(EXCERPTED TEXT)
You have a good bit of freedom in choosing your final project. You are expected to implement one (or more) related research papers, or think of some interesting novel ideas and implement them using the techniques discussed in class. Below, we list some possible projects. However, you are welcome to come up with your own ideas - in fact we encourage this.
This project will require programming as well as the manipulation of cameras, light sources, images and/or video. Most likely, you will need to write a program with a user interface (i.e., a demo) so that you can show the results. It is also strongly recommended that you evaluate your system with varying input parameters. A comparion to other work is welcome, but not required. You can use your favoriate programming languages (e.g., Matlab, C, C++, Python, Java, etc.).
You are allowed to work on a project in groups of two. In your submission, please clearly identify the contribution of both group members. Please note that members in the same group will not necessarily get the same grade.
The project is expected to be carried out through the remaining portion of the quarter. There will be three checkpoints: a project proposal, an intermediate milestone report, and a final project report.
Create a webpage for the final project. This page should include the three reports, the interesting implementation details, some results (e.g., images, videos, etc.), and so on. Your website should also includes downloadable source and executable code. Do not modify the website after the due date of the assignment. Also, send an email to jwgu@cis.rit.edu with the URL of your webpage BEFORE the due dates. Please also submit the proposal, the intermediate report, and the final report to dropbox in myCourse.
(End EXCERPTED TEXT)
● **WORK INSTRUCTIONS**:
According to the final project guidelines, how many people may be in a group?
(GIVEN MATERIAL)
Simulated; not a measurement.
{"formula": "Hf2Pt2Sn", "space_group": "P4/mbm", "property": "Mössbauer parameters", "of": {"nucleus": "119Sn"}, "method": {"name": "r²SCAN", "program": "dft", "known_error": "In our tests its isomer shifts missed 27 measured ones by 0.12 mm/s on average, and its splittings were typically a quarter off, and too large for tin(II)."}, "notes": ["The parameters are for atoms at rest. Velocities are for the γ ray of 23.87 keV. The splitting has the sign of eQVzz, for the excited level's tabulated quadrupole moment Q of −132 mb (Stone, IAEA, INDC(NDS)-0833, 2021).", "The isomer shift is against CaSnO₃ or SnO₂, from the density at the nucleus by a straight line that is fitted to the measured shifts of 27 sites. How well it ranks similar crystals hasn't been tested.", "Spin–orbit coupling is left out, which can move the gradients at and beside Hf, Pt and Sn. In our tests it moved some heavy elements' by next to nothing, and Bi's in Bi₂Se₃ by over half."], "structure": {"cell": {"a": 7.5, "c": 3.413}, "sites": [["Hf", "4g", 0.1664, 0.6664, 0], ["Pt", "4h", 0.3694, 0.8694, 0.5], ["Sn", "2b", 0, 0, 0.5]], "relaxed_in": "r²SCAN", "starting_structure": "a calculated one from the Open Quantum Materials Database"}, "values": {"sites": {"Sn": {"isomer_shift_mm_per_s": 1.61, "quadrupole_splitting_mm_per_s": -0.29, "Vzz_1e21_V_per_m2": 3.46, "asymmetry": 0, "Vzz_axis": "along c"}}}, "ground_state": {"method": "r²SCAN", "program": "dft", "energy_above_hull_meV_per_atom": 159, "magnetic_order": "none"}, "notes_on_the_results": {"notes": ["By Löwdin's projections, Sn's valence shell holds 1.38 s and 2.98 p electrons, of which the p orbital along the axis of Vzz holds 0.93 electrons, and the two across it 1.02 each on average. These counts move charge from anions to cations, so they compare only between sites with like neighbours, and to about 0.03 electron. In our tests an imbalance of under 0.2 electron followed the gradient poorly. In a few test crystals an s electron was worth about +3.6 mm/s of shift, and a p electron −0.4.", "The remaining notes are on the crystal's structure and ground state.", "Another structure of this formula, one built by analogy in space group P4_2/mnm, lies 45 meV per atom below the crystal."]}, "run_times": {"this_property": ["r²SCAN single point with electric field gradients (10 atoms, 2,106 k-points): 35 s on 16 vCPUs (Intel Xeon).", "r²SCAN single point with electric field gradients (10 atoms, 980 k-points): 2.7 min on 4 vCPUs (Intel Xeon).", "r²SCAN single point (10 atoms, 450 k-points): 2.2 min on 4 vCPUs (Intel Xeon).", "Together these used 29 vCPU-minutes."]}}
(End GIVEN MATERIAL)
● **WRITTEN ANSWER**:
Two.